◆ Assigned task A ◆
Why do Yoshifuji and Shikujo not air out the chill in their marriage, according to the review of The Fox Woman? Explain in one to three sentences.
◆ Assigned task B ◆
In the review of The Fox Woman, what does the foxes' den under the gatehouse become?

◆ Exercise passage ◆
********************

I’ll explain the latter first. This is not written in a style that I like. The few bits of Asian folk tales that I’ve read are generally not my bag, and The Fox Woman is a version of a Japanese folk tale. For one, Japanese nobility don’t seem to do anything in these folks tales. They write poetry. They observe rituals. Their servants shield them from the unpleasantness of the world. Second, the stories are couched in 300 layers of symbolism. I like stories that work on multiple levels, but I don’t want to have to be a scholar to get it. I felt like I would have gotten so much more from this if I had more background on that culture.

The issue of style aside, I thought the book was really well done and fairly enjoyable. To the extent I could get my head past the style that is.

Simple plot: Kaya no Yoshifuji is married to Shikujo. Kaya no Yoshifuji is a minor noble, but failed to receive a government appointment and so is going into internal exile at his country estate. Though his real reason for heading out there is less disfavor at court and more a mid-life crisis. He brings along his wife Shikujo and son Tadamaro with him. There’s a chill in the marriage, but their reticence and Japanese cultural customs prevent them from airing it out. At the estate also live a skulk of foxes. Foxes that are restless… I can’t think of the right word, but that’ll do. The daughter Kitsune wants to be more than a fox. both Yoshifuji and Shikujo fixate on the foxes living in the garden. Yoshifuji with wistfulness for fox freedom. And Shikujo because foxes represent danger.

Kitsune quickly falls in love with Yoshifuji. But she’s a fox, and he’s a human (and married! but that’s less an issue in the culture apparently). Solution! Magic! Little bit of chanting, a human skull, and the help of a few gods, and Kitsune can change herself into a human. Her entire family becomes human. And their den under the gatehouse becomes a palatial estate. Now she just has to lure Yoshifuji to her and get rid of Shikujo…

I thought the perspective of the foxes was really well done. They are not simply evil spirit tempters in this telling, though a quick aside about luring people into swamps with foxfire was amusing. They are just as ignorant of the magic they employ as humans. The have their own desires, perfectly reasonable if at odds with those of the people in whose garden they live. They aren’t a Japanese version of Loki.

And I really liked that there are ethical consequences to everyone’s actions and inaction. Every character of substance sees some growth in their moral compass as a result of the choices they make. No one gets an easy win. There’s no Hollywood ending that absolves the characters of their sins. I am not saying no one is absolved or not, you’ll need to read it to find out. But the story avoids paint-by-numbers ethics such as having Kitsune be the neighbor woman who consoles Yoshifuji after Shikujo’s tragic death and then becomes his lover, letting everyone be morally right. (That’s an example; again, I’m not saying anyone does or does not die.) Everyone faces the consequences of their own choices.

A good book, but I’ll probably not read more novels by the author set in medieval Japan. But it was interesting and well written enough for me to pick up (eventually, my pile of unread books scares me) her stories if they are in a style that fits me better.

********************

◆ Data extract ◆
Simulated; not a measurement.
{"formula": "LaNiIn3", "space_group": "Pnma", "property": "orbital make-up of the electronic states", "method": {"name": "r²SCAN, with Löwdin's projections of the states", "program": "our DFT code", "known_error": "In our tests on 61 crystals, our DFT code and VASP agreed within 0.05 eV on a centre and 1 point on a share nine times in ten, but another choice of orbitals often changes a share by 10 to 60% of itself, and typically moves a centre by 0.1 eV, or by 0.3 for an early metal's d and 0.7 for a metal's p."}, "notes": ["Our DFT code projects the states on free atoms' orbitals, made orthogonal by Löwdin's method, and our own script averages over energy, so counts and shares are approximate.", "A shell's centre is the mean energy of the middle 80% of its filled states, over all its element's atoms, and its marks are the means around their 10% and 90% points. Its count includes its share of the bonds, so a formally empty shell has one too.", "Energies are from the Fermi level, and states are counted down to −12 eV, or −17 for La 5d, In 5s and In 5p. A shell may have gaps between its marks, so its centre is a mean and needn't be a level. Weight in a distant band can pull a mark far out, and the centre too.", "Densities of states are of both spins, and are converged to about 5%, except beside narrow peaks and in dips. Those at the Fermi level are averaged over about 0.1 eV, so beside a steep edge they take in its tail.", "The rest of the states lies in shells that aren't named, such as most elements' outer s, or in no orbital, as between the atoms. Most metals' empty p shells aren't projected on, so their neighbours' counts and shares take in part of that weight.", "The d shell of La is wide enough to take in part of the neighbours' states, so its weight in the filled states and at the Fermi level can be too high.", "The f shell of La is empty in the free atom, so its count is mixed in from other states, and its weight in the filled states and at the Fermi level depends much on the projection.", "These states are calculated without spin–orbit coupling, which would split In 5p."], "structure": {"cell": {"a": 8.933, "b": 4.458, "c": 11.536}, "sites": [["La", "4c", 0.1881, 0.25, 0.0073], ["Ni", "4c", 0.0996, 0.25, 0.3544], ["In", "4c", 0.0581, 0.25, 0.5815], ["In", "4c", 0.3641, 0.25, 0.7169], ["In", "4c", 0.3791, 0.25, 0.2915]], "relaxed_in": "r²SCAN", "starting_structure": "a calculated one from the Alexandria database"}, "values": {"filled_shells": {"La 5d": {"electrons_per_atom": 2.2, "centre_eV": -1.91, "lower_mark_eV": -5.8, "upper_mark_eV": -0.2}, "La 4f": {"electrons_per_atom": 0.1, "centre_eV": -1.24, "lower_mark_eV": -3.8, "upper_mark_eV": -0.2}, "Ni 3d": {"electrons_per_atom": 8.9, "centre_eV": -1.65, "lower_mark_eV": -2.5, "upper_mark_eV": -0.8}, "In 5s": {"electrons_per_atom": 1.1, "centre_eV": -5.57, "lower_mark_eV": -8.4, "upper_mark_eV": -2.3}, "In 5p": {"electrons_per_atom": 2.1, "centre_eV": -2.79, "lower_mark_eV": -6.9, "upper_mark_eV": -0.6}}, "states_at_the_fermi_level_per_eV_per_atom": 0.45, "mean_states_per_eV_per_atom_in_ranges_from_the_fermi_level": {"−1.5 to 0 eV": 0.88, "−0.3 to 0 eV": 0.61, "0 to 0.3 eV": 0.38, "0 to 1.5 eV": 0.43}, "shares_at_the_fermi_level_percent": {"In 5p": 35, "La 5d": 31, "Ni 3d": 21, "In 5s": 5, "La 4f": 4, "the rest": 4}, "states_at_the_fermi_level_per_eV_per_atom_of_its_element": {"La 5d": 0.69, "La 4f": 0.086, "Ni 3d": 0.48, "In 5s": 0.037, "In 5p": 0.26}}, "ground_state": {"method": "r²SCAN", "program": "our DFT code", "energy_above_hull_meV_per_atom": 10, "magnetic_order": "none"}, "notes_on_the_results": {"notes": ["Within 1.5 eV of the Fermi level the density of states, per eV and atom and averaged over about 0.1 eV, is highest (1.75) at the lower end of that range. Within 1.5 eV of the Fermi level it is lowest (0.34) at +0.80 eV."]}, "run_times": {"this_property": ["Our DFT code, r²SCAN single point with density of states (20 atoms, 96 k-points, 720-point k-mesh for the density of states): 2.2 min on 16 vCPUs (Intel Xeon)."]}}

********************

◆ Written response A ◆
Their reticence and Japanese cultural customs prevent them from airing it out.

◆ Written response B ◆
A palatial estate.